After the district court denied Keeshawn Branch's motion to suppress drug evidence and motion for an evidentiary hearing under Franks v. Delaware, 438 U.S. 154 (1978),1 he entered a conditional guilty plea—pursuant to a written plea agreement—to possession with intent to distribute cocaine base, a violation of 21 U.S.C. § 841. On appeal, Branch challenges both pretrial rulings. For the reasons that follow, we affirm the judgment of the district court.

I.

A.1.

Because the district court denied Branch's motion to suppress, we review the facts in the light most favorable to the Government. United States v. Perkins, 363 F.3d 317, 320 (4th Cir. 2004).

In April 2015, Branch allegedly was involved in the murder of Rolan Angaroo (“Rolan”). Several days before his murder, Rolan and a co-conspirator, Juan Dehaney, took Branch's safe from the home of Branch's girlfriend, Magda Adames, on Edge Hill Road in Richmond, Virginia. Branch lived with Adames at the Edge Hill Road residence part time, splitting his time between Adames' home and his grandmother's.

Shortly after the robbery, Branch began to threaten Dehaney. First, Branch attempted to confront Dehaney personally and demand return of the safe. But when Branch went to Dehaney's home, which he shared with Rolan, neither Dehaney nor Rolan were there. Instead, Branch left a threatening message with one of Rolan's relations, Joshua Angaroo (“Joshua”). Branch later sent Dehaney threatening text messages from a cellphone number with the prefix 309 (the “309 number”).

Three days after the safe robbery, Rolan was murdered. Just before the shooting, and immediately thereafter, witnesses saw Branch's car near the scene.

2.

Based on the connection between Branch and Rolan, Branch became the prime suspect in Rolan's murder. Eventually the Richmond police obtained a warrant for Branch's arrest.

In the meantime, Richmond police also obtained a warrant for Adames' arrest on unrelated charges. And in June 2015, Richmond police arrived at Adames' new home—on Campbell Avenue in Richmond—to arrest her.

While serving the arrest warrant on Adames, Richmond police encountered and arrested Branch, who was with Adames at the Campbell Avenue residence.

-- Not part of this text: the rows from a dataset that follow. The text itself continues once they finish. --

ML estimates for known or invented materials.

ML-DFT-HSE06 run on triclinic Ca2PbO4 (space group P-1, #2), (010) face, from the bulk band edges finished: valence band maximum below the vacuum level = 6.25 eV
ML-DFT-HSE06 run on tetragonal ordered Mg0.25Zn0.75Se (space group P-4m2, #115), (114) face, from the bulk band edges finished: valence band maximum below the vacuum level = 6.40 eV
ML-r2SCAN+U run on monoclinic TlCoF5 (space group C2/c, #15) finished: predicted bandgap energy = 1.15 eV
ML-DFT-r2SCAN run on monoclinic Au2CuLa (space group C2/c, #15) finished: predicted bandgap energy = 0.00 eV
ML-DFT-r2SCAN run on Ba2Mg4Ga3Al (space group P-4m2) finished: predicted bandgap energy = 0.00 eV
ML-r2SCAN, quasi-harmonic to first order run on hexagonal Cu6TbGe4 (space group P-6m2, #187) finished: direction-averaged linear expansion coefficient α_L(300 K) computed with the r2SCAN functional = 16.6 ×10⁻⁶ K⁻¹
ML-DFT-r2SCAN run on hexagonal Nb (space group P6_3/mmc, #194), dilute Ga solute finished: solution energy relative to the elemental solute = -0.91 eV
ML-DFT-r2SCAN run on orthorhombic Zn4CdRb2As4 (space group Cmcm, #63), (001) face finished: surface energy = 0.41 J/m2
ML-DFT-r2SCAN run on trigonal NiIr2 (space group P-3m1, #164) finished: E_f = 0.05 eV/atom
ML-DFT-r2SCAN run on monoclinic NbTaCdRa3O9 (space group C2/m, #12) finished: hole effective mass m_p* = 1.98 mₑ
ML-r2SCAN and r2SCAN+rVV10 run on monoclinic Sr16Te4Se3S9 (space group C2/m, #12) finished: ε_∞ = 4.75
ML-DFT-r2SCAN run on monoclinic Ir2Ti (space group C2/m, #12), neutral V_Ti defect, Ti-rich limit finished: defect formation energy = 4.15 eV
ML-DFT-r2SCAN run on tetragonal WCa2N (space group P4/mbm, #127) finished: predicted bandgap energy = 0.00 eV
ML-DFT-r2SCAN run on Pd2Ge on 4H-SiC(0001) finished: γ_int = 1.59 J/m2
ML-r2SCAN+rVV10 run on amorphous silicon zirconium boron oxynitride (Zr/(Si+Zr+B) = 0.19, B/(Si+Zr+B) = 0.06, N/(N+O) = 0.44) (remark: a learned potential made the glass) finished: Young's modulus = 131 GPa
ML-r2SCAN with hybrid band edges run on a-Ta0.9Sr0.1O2.35 deposited on 4H-SiC (remark: a learned potential made the glass; this method failed a lab check) finished: conduction band offset (Ta0.9Sr0.1O2.35 relative to 4H-SiC) = 0.34 eV
ML-HSE06 with spin–orbit coupling run on In0.75Al0.125Ga0.125P/In0.9375Al0.0625As heterostructure grown on GaAs(001) (remark: this method failed a lab check) finished: valence band offset (In0.75Al0.125Ga0.125P relative to In0.9375Al0.0625As) = -0.73 eV
ML-r2SCAN+rVV10 run on amorphous As0.08Sb0.5Te0.14S0.28 (remark: a learned potential made the glass) finished: energy of formation from the elements = -0.04 eV/atom
ML-r2SCAN+rVV10 run on orthorhombic SrBa3Rb2K6Te8 (space group Ibam, #72) finished: conduction-band effective mass = 0.44 mₑ
ML-DFT-r2SCAN run on tetragonal Zr2CdO4 (space group I4_1/a, #88), (001) face finished: surface energy = 0.81 J/m2
an ML model of a learned potential run on amorphous Si0.85Ta0.15O2.08 finished: density = 2.93 g/cc
ML-r2SCAN+rVV10 run on Ba2Bi2O5 (100) (P2_1/c) on a BaNbO3 (100) (Pm-3m) substrate (remark: this method failed a lab check) finished: ideal work of separation (W_sep) = 1.52 J/m2
ML-r2SCAN+D3 run on amorphous Ge0.17Sb0.05Se0.54S0.24 (remark: a learned potential made the glass) finished: form. energy = -0.10 eV/atom
ML-DFT-r2SCAN run on tetragonal GaBiO2Se (space group P4mm, #99) finished: ε_s = 33.9
ML-DFT-r2SCAN run on tetragonal HgBeSi2P4 (space group I-4, #82) finished: high-frequency dielectric constant ε_∞ (r2SCAN) = 10.3
ML-r2SCAN+rVV10 run on amorphous Ti0.13Si0.26C0.61 (2.460 g/cm3) (remark: a learned potential made the glass) finished: Young's modulus = 207 GPa
ML-DFT-HSE06 run on Magnéli phase Ti9O17 finished: predicted bandgap energy = 1.17 eV
ML-r2SCAN+rVV10 run on double-layer GaPdSe3 (remark: this method failed a lab check) finished: work of adhesion (W_ad) = 0.353 J/m2
ML-DFT-r2SCAN run on orthorhombic In5Au3Ba2 (space group Ibam, #72) finished: predicted bandgap energy = 0.00 eV
ML-DFT-r2SCAN run on cubic BaCs7Si8 (space group Pa-3, #205) finished: conduction-band effective mass = 1.87 mₑ
ML-r2SCAN+rVV10 run on orthorhombic SiTeS4 (space group C222_1, #20) finished: hole effective mass m_p* = 1.45 mₑ
ML-r2SCAN+rVV10 run on amorphous Y96Si4 oxide (remark: a learned potential made the glass) finished: Young's modulus = 111 GPa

Though the police arrested Branch at 11:00 a.m., they believed—and he now concedes—that he had spent the previous night at the Campbell Avenue residence with Adames.

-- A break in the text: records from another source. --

Machine-learning estimates (not calculations).

When a TlI(010) [Cmcm]/Ba5Ta4O15(0001) [P-3m1] heterostructure is calculated with ML-r2SCAN+rVV10 with HSE06 band edges, the valence-band edge of TlI above that of Ba5Ta4O15 is 1.77 eV.
When Pnnm InS(010) on Pnma CsPbBr3(010) is calculated with ML-r2SCAN+rVV10 with HSE06 band edges, the valence-band edge of InS above that of CsPbBr3 is -0.39 eV.
When C2/m BaBiO3(10-1) on Fd-3m Ge(100) is calculated with ML-r2SCAN+rVV10 with HSE06 band edges, the valence-band edge of BaBiO3 above that of Ge is -0.72 eV.
When a BaSnF6(10-10) [R-3]/PbTi3O7(100) [P21/m] heterostructure is calculated with ML-r2SCAN+rVV10 with HSE06 band edges, the valence-band edge of BaSnF6 above that of PbTi3O7 is -4.94 eV.
We ran ML-r2SCAN+rVV10 with HSE06 band edges on a PtS(110) [P42/mmc]/Si(100) [Fd-3m] heterostructure and found that its valence-band edge of PtS above that of Si is -0.36 eV.
When a SrWO4(001) [I41/a]/NaErS2(10-14) [R-3m] heterostructure is calculated with ML-r2SCAN+rVV10 with HSE06 band edges (remark: 4f levels left out), the valence-band edge of SrWO4 above that of NaErS2 is -2.80 eV.
We ran ML-r2SCAN+rVV10 with HSE06 band edges on a BaTiO3(010) [Amm2]/CsAgO(110) [I4/m] heterostructure and found that its valence-band edge of BaTiO3 above that of CsAgO is -1.42 eV.
We ran ML-r2SCAN+rVV10 with HSE06 band edges on a CaB2O4(001) [Pbcn]/BaTiO3(100) [P4mm] heterostructure and found that its valence-band edge of CaB2O4 above that of BaTiO3 is -0.45 eV.
We ran ML-r2SCAN+rVV10 with HSE06 band edges on a NaCl(100) [Fm-3m]/SrAu2O4(110) [I41/a] heterostructure and found that its valence-band edge of NaCl above that of SrAu2O4 is -1.48 eV.
When a CuAlS2(110) [I-42d]/RuTe2(100) [Pa-3] heterostructure is calculated with ML-r2SCAN+rVV10 with HSE06 band edges, the valence-band edge of CuAlS2 above that of RuTe2 is -0.11 eV.
When a SrMnO3(110) [Pm-3m]/WSe2(0001) [P63/mmc] heterostructure is calculated with ML-r2SCAN+rVV10 with HSE06 band edges, the valence-band edge of SrMnO3 above that of WSe2 is -1.64 eV.
We ran ML-r2SCAN+rVV10 with HSE06 band edges on a FeP2(010) [Pnnm]/ZnSe(110) [F-43m] heterostructure and found that its valence-band edge of FeP2 above that of ZnSe is 0.08 eV.
When a C(100) [Fd-3m]/SrO(100) [Fm-3m] heterostructure is calculated with ML-r2SCAN+rVV10 with HSE06 band edges, the valence-band edge of C above that of SrO is -0.49 eV.
We ran ML-r2SCAN+rVV10 with HSE06 band edges on a SnSe(010) [Cmcm]/MoTe2(0001) [P63/mmc] heterostructure and found that its valence-band edge of SnSe above that of MoTe2 is 0.70 eV.
When F-43m SiGe(110) on Pm-3m Ca3BiN(100) is calculated with ML-r2SCAN+rVV10 with HSE06 band edges, the valence-band edge of SiGe above that of Ca3BiN is -0.31 eV.
When a NaN3(01-12) [R-3m]/AgGaS2(101) [I-42d] heterostructure is calculated with ML-r2SCAN+rVV10 with HSE06 band edges, the valence-band edge of NaN3 above that of AgGaS2 is -1.12 eV.
We ran ML-r2SCAN+rVV10 with HSE06 band edges on a PbBrF(001) [P4/nmm]/CdS(100) [F-43m] heterostructure and found that its valence-band edge of PbBrF above that of CdS is -1.33 eV.
We ran ML-r2SCAN+rVV10 with HSE06 band edges on a ZnWO4(010) [P2/c]/BiNbO4(110) [Pnna] heterostructure and found that its valence-band edge of ZnWO4 above that of BiNbO4 is -0.25 eV.
We ran ML-r2SCAN+rVV10 with HSE06 band edges on P42/mnm GeO2(110) on R-3m ScAlCO(01-12) and found that its valence-band edge of GeO2 above that of ScAlCO is -3.63 eV.
We ran ML-r2SCAN+rVV10 with HSE06 band edges on a La2Si2O7(011) [P21/c]/GaP(110) [F-43m] heterostructure, fit 2 and found that its valence-band edge of La2Si2O7 above that of GaP is -2.16 eV.
We ran ML-r2SCAN+rVV10 with HSE06 band edges on a Bi2GeTe4(0001) [R-3m]/Se(10-10) [P3121] heterostructure and found that its valence-band edge of Bi2GeTe4 above that of Se is 0.19 eV.
When a CaPdF6(01-12) [R-3]/Al4C3(0001) [R-3m] heterostructure is calculated with ML-r2SCAN+rVV10 with HSE06 band edges, the valence-band edge of CaPdF6 above that of Al4C3 is -2.99 eV.
When a TeO2(101) [P41212]/BAs(110) [F-43m] heterostructure is calculated with ML-r2SCAN+rVV10 with HSE06 band edges, the valence-band edge of TeO2 above that of BAs is -2.37 eV.
When an AlInAs2(112) [P-4m2] [zincblende (110)]/Bi4Ge3O12(110) [I-43d] heterostructure is calculated with ML-r2SCAN+rVV10 with HSE06 band edges, the valence-band edge of AlInAs2 above that of Bi4Ge3O12 is 2.25 eV.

Following Branch's arrest, Detective Christopher Foultz, along with his partner Detective Anthony Coates, obtained a search warrant for the Campbell Avenue residence to look for the weapon used in Rolan's murder. Foultz executed the affidavit in support of that search warrant (the “first search warrant”) based on information provided to him by Coates, which recounted the facts set out above. As relevant to this appeal, the affidavit stated that Branch “resided” with Adames first at the Edge Hill Road residence and later at the Campbell Avenue residence; that Adames had confirmed during an April 2015 interview that the safe taken from the Edge Hill Road residence belonged to Branch; that Joshua had identified Branch as the person who threatened Dehaney; and that, in April 2015, Adames, as well as Branch's mother and grandmother, had confirmed that Branch used the 309 number. A magistrate judge approved and issued the first search warrant.

When Foultz and Coates executed the first search warrant, they did not discover any evidence of Rolan's murder; however, their search was not fruitless. While searching the Campbell Avenue residence, Foultz and Coates found evidence of drug distribution—cocaine base, cash, and a firearm—hidden in a closet. The first search warrant thus spurred Foultz to swear out an affidavit in support of a second search warrant to search the Campbell Avenue residence for additional evidence of drugs.

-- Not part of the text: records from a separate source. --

A fitted model's guesses for real and hypothetical materials

ML-r²SCAN+rVV10 with HSE06 band edges gives tetragonal CoSn₂(100) on a cubic ZnSe(110) substrate (remark: this method failed a lab check) an n-SBH of 0.95 eV.

ML-r²SCAN+rVV10 with HSE06 band edges gives cubic MgPd(100) on a rhombohedral KDyS₂(101̄4) substrate (remark: this method failed a lab check; 4f levels left out) an n-SBH of 0.83 eV.

ML-r²SCAN+rVV10 with HSE06 band edges predicts that tetragonal CuMnAs(001) on a cubic RbCaF₃(100) substrate (remark: this method failed a lab check) has an n-SBH of 2.83 eV.

ML-r²SCAN+rVV10 with HSE06 band edges predicts that fcc Au(100) on an orthorhombic antiperovskite Sr₃SiO(010) substrate (remark: this method failed a lab check) has an n-SBH of 0.88 eV.

ML-r²SCAN+rVV10 with HSE06 band edges predicts that hexagonal Ti(101̄0) on a HgS₂(100) [I4/mcm] substrate (remark: this method failed a lab check) has an n-SBH of 0.53 eV.

ML-r²SCAN+rVV10 with HSE06 band edges predicts that rhombohedral LiPb(112̄0) on a monoclinic Y₂SiO₅(101̄) substrate (remark: this method failed a lab check) has an n-SBH of 1.64 eV.

ML-r²SCAN+rVV10 with HSE06 band edges gives Fm-3m TaC(100) on R-3 Te4O9(0001) (remark: this method failed a lab check) an n-SBH of 0.43 eV.

ML-r²SCAN+rVV10 with HSE06 band edges gives fcc Cu(100) on a monoclinic Ag₂SiS₃(001) substrate (remark: this method failed a lab check) an n-SBH of 0.92 eV.

ML-r²SCAN+rVV10 with HSE06 band edges gives Pm-3m LuMg(100) on P21/m In6S7(100) (remark: this method failed a lab check) an n-SBH of 0.01 eV.

ML-r²SCAN+rVV10 with HSE06 band edges gives bcc Nb(110) on a rhombohedral KPrO₂(101̄4) substrate (remark: this method failed a lab check; 4f levels left out) an n-SBH of 0.97 eV.

ML-r²SCAN+rVV10 with HSE06 band edges predicts that Fd-3m TiW(100) [bcc (100)] on P63mc AlN(11-20) (remark: this method failed a lab check) has an n-SBH of 2.46 eV.

ML-r²SCAN+rVV10 with HSE06 band edges gives cubic TiW(100) [bcc (100)] on a tetragonal Cu₂ZnGeS₄(103) substrate (remark: this method failed a lab check) an n-SBH of 0.86 eV.

ML-r²SCAN+rVV10 with HSE06 band edges gives bcc W(110) on a monoclinic Ag₂ZnSiO₄(010) substrate (remark: this method failed a lab check) an n-SBH of 0.12 eV.

ML-r²SCAN+rVV10 with HSE06 band edges gives Cmc21 MoP2(010) on F-43m CdSe(110) (remark: this method failed a lab check) an n-SBH of -0.05 eV.

ML-r²SCAN+rVV10 with HSE06 band edges predicts that Pnma NiSi(001) on Cmc21 Si2N2O(110), fit 2 (remark: this method failed a lab check) has an n-SBH of 3.76 eV.

ML-r²SCAN+rVV10 with HSE06 band edges gives Pm-3m ScPd3(110) on I4mm Pb2ZrTiO6(100) [perovskite (110)] (remark: this method failed a lab check) an n-SBH of 0.96 eV.

ML-r²SCAN+rVV10 with HSE06 band edges predicts that hexagonal LiPd(101̄1) on a zircon-type YVO₄(100) substrate (remark: this method failed a lab check) has an n-SBH of 0.34 eV.

ML-r²SCAN+rVV10 with HSE06 band edges predicts that cubic NiAl(110) on a tetragonal Zr₃GeO₈(101) substrate (remark: this method failed a lab check) has an n-SBH of 1.65 eV.

ML-r²SCAN+rVV10 with HSE06 band edges gives I4/mmm In(001) on P4/mmm Ca3BN3(110) (remark: this method failed a lab check) an n-SBH of 0.31 eV.

ML-r²SCAN+rVV10 with HSE06 band edges predicts that tetragonal WSi₂(110) on a tetragonal MgAs₄(100) substrate (remark: this method failed a lab check) has an n-SBH of 0.92 eV.

ML-r²SCAN+rVV10 with HSE06 band edges predicts that MAX-phase V₂GaC(0001) on a cubic GaP(100) substrate (remark: this method failed a lab check) has an n-SBH of 1.51 eV.

ML-r²SCAN+rVV10 with HSE06 band edges predicts that P63/mmc Mg(0001) on P-3m1 SnS2(0001) (remark: this method failed a lab check) has an n-SBH of 0.50 eV.

ML-r²SCAN+rVV10 with HSE06 band edges gives orthorhombic HfSi(110) on a tetragonal Sr₄As₂O(001) substrate (remark: this method failed a lab check) an n-SBH of 0.56 eV.

ML-r²SCAN+rVV10 with HSE06 band edges gives tetragonal WSi₂(001) on a tetragonal CuGaS₂(110) substrate (remark: this method failed a lab check) an n-SBH of 1.01 eV.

That second search warrant (the “second search warrant”) produced even more evidence of drug distribution. All told, after executing the second search warrant, Foultz and Coates had found a total of 13 grams of cocaine base, in addition to other drug paraphernalia. After the second search concluded, Branch admitted that the cocaine base belonged to him.

B.

Based on the evidence obtained in the search of the Campbell Avenue residence, the Government indicted Branch in the United States District Court for the Eastern District of Virginia. The indictment charged Branch with one count of possession with intent to distribute cocaine base, in violation of 21 U.S.C. § 841. Branch responded to the charges with a motion to suppress the drug evidence.

Search warrants must be supported by a proffer of probable cause—that is, the affidavit in support must demonstrate “a fair probability that contraband or evidence of a crime will be found in the particular place [to be searched].” See United States v. Doyle, 650 F.3d 460, 472 (4th Cir. 2011); see also id. at 466–67. See generally U.S. Const. amend. IV. Branch contended that probable cause did not support the first search warrant because it failed to suggest any meaningful connection between himself and the Campbell Avenue residence, and because it failed to demonstrate a fair probability that the weapon used in Rolan's murder would be found there. Further, Branch argued that because probable cause did not support the first search warrant and because the second search warrant had been obtained based solely on evidence uncovered during the execution of the first, the court should suppress all the evidence obtained during the execution of the second search warrant as well as the incriminating statements made after his arrest. See United States v. Najjar, 300 F.3d 466, 477 (4th Cir. 2002) (“Generally, evidence derived from an illegal search or arrest is deemed fruit of the poisonous tree and is inadmissible.”).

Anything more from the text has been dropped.